Directions for this task - Look through the records and copy each line that has "from" in it.

:::::

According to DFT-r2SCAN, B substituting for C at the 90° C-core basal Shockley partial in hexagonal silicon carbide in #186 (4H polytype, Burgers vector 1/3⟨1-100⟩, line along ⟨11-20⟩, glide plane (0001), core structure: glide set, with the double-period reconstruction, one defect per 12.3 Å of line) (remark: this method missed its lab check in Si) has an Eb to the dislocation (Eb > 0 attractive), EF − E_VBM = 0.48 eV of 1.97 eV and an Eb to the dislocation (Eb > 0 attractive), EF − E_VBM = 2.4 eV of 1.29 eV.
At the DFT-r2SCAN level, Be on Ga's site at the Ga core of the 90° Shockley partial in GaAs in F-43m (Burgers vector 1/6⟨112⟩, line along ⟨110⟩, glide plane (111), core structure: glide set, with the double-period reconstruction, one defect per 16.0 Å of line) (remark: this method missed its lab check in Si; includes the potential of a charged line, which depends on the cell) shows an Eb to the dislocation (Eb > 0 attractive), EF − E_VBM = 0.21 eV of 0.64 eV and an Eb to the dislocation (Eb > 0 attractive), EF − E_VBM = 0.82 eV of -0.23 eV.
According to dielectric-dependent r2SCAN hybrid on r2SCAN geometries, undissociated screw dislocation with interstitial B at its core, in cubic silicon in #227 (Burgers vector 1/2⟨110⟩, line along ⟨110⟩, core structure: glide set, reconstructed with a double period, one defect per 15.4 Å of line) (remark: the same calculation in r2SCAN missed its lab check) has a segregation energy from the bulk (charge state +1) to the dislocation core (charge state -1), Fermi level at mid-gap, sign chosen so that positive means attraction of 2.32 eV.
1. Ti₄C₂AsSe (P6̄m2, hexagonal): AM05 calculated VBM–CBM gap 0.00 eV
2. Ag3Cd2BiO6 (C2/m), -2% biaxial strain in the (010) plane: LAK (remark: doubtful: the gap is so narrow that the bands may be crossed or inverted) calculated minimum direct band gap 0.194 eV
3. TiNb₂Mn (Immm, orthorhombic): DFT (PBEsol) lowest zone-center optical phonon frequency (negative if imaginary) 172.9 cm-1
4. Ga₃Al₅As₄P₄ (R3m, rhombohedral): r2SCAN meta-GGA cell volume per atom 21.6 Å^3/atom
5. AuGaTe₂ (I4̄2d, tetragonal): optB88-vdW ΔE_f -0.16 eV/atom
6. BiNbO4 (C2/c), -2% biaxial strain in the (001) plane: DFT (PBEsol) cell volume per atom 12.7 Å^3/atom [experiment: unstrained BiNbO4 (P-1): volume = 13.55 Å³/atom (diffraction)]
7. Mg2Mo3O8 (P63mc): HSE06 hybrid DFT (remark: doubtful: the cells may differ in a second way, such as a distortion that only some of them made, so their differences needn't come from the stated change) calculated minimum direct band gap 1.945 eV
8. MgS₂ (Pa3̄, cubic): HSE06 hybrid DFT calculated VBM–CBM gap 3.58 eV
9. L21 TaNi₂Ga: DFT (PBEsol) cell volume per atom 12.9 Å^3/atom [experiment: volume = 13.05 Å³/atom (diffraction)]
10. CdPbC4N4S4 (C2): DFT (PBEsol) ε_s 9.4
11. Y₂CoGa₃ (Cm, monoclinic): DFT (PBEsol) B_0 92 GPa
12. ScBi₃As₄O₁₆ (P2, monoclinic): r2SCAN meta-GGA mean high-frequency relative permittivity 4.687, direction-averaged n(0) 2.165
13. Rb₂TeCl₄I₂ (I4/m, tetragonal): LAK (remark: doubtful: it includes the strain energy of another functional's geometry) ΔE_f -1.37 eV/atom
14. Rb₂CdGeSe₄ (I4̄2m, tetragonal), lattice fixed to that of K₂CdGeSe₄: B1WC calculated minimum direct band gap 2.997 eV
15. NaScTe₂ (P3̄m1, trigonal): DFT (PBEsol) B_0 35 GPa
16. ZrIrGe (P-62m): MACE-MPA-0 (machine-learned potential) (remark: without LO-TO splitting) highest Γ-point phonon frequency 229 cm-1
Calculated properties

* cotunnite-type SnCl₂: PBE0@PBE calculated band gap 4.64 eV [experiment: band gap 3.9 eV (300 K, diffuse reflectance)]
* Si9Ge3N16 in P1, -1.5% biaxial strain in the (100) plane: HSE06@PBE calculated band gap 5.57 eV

:::::

Exercise result -
According to dielectric-dependent r2SCAN hybrid on r2SCAN geometries, undissociated screw dislocation with interstitial B at its core, in cubic silicon in #227 (Burgers vector 1/2⟨110⟩, line along ⟨110⟩, core structure: glide set, reconstructed with a double period, one defect per 15.4 Å of line) (remark: the same calculation in r2SCAN missed its lab check) has a segregation energy from the bulk (charge state +1) to the dislocation core (charge state -1), Fermi level at mid-gap, sign chosen so that positive means attraction of 2.32 eV.
7. Mg2Mo3O8 (P63mc): HSE06 hybrid DFT (remark: doubtful: the cells may differ in a second way, such as a distortion that only some of them made, so their differences needn't come from the stated change) calculated minimum direct band gap 1.945 eV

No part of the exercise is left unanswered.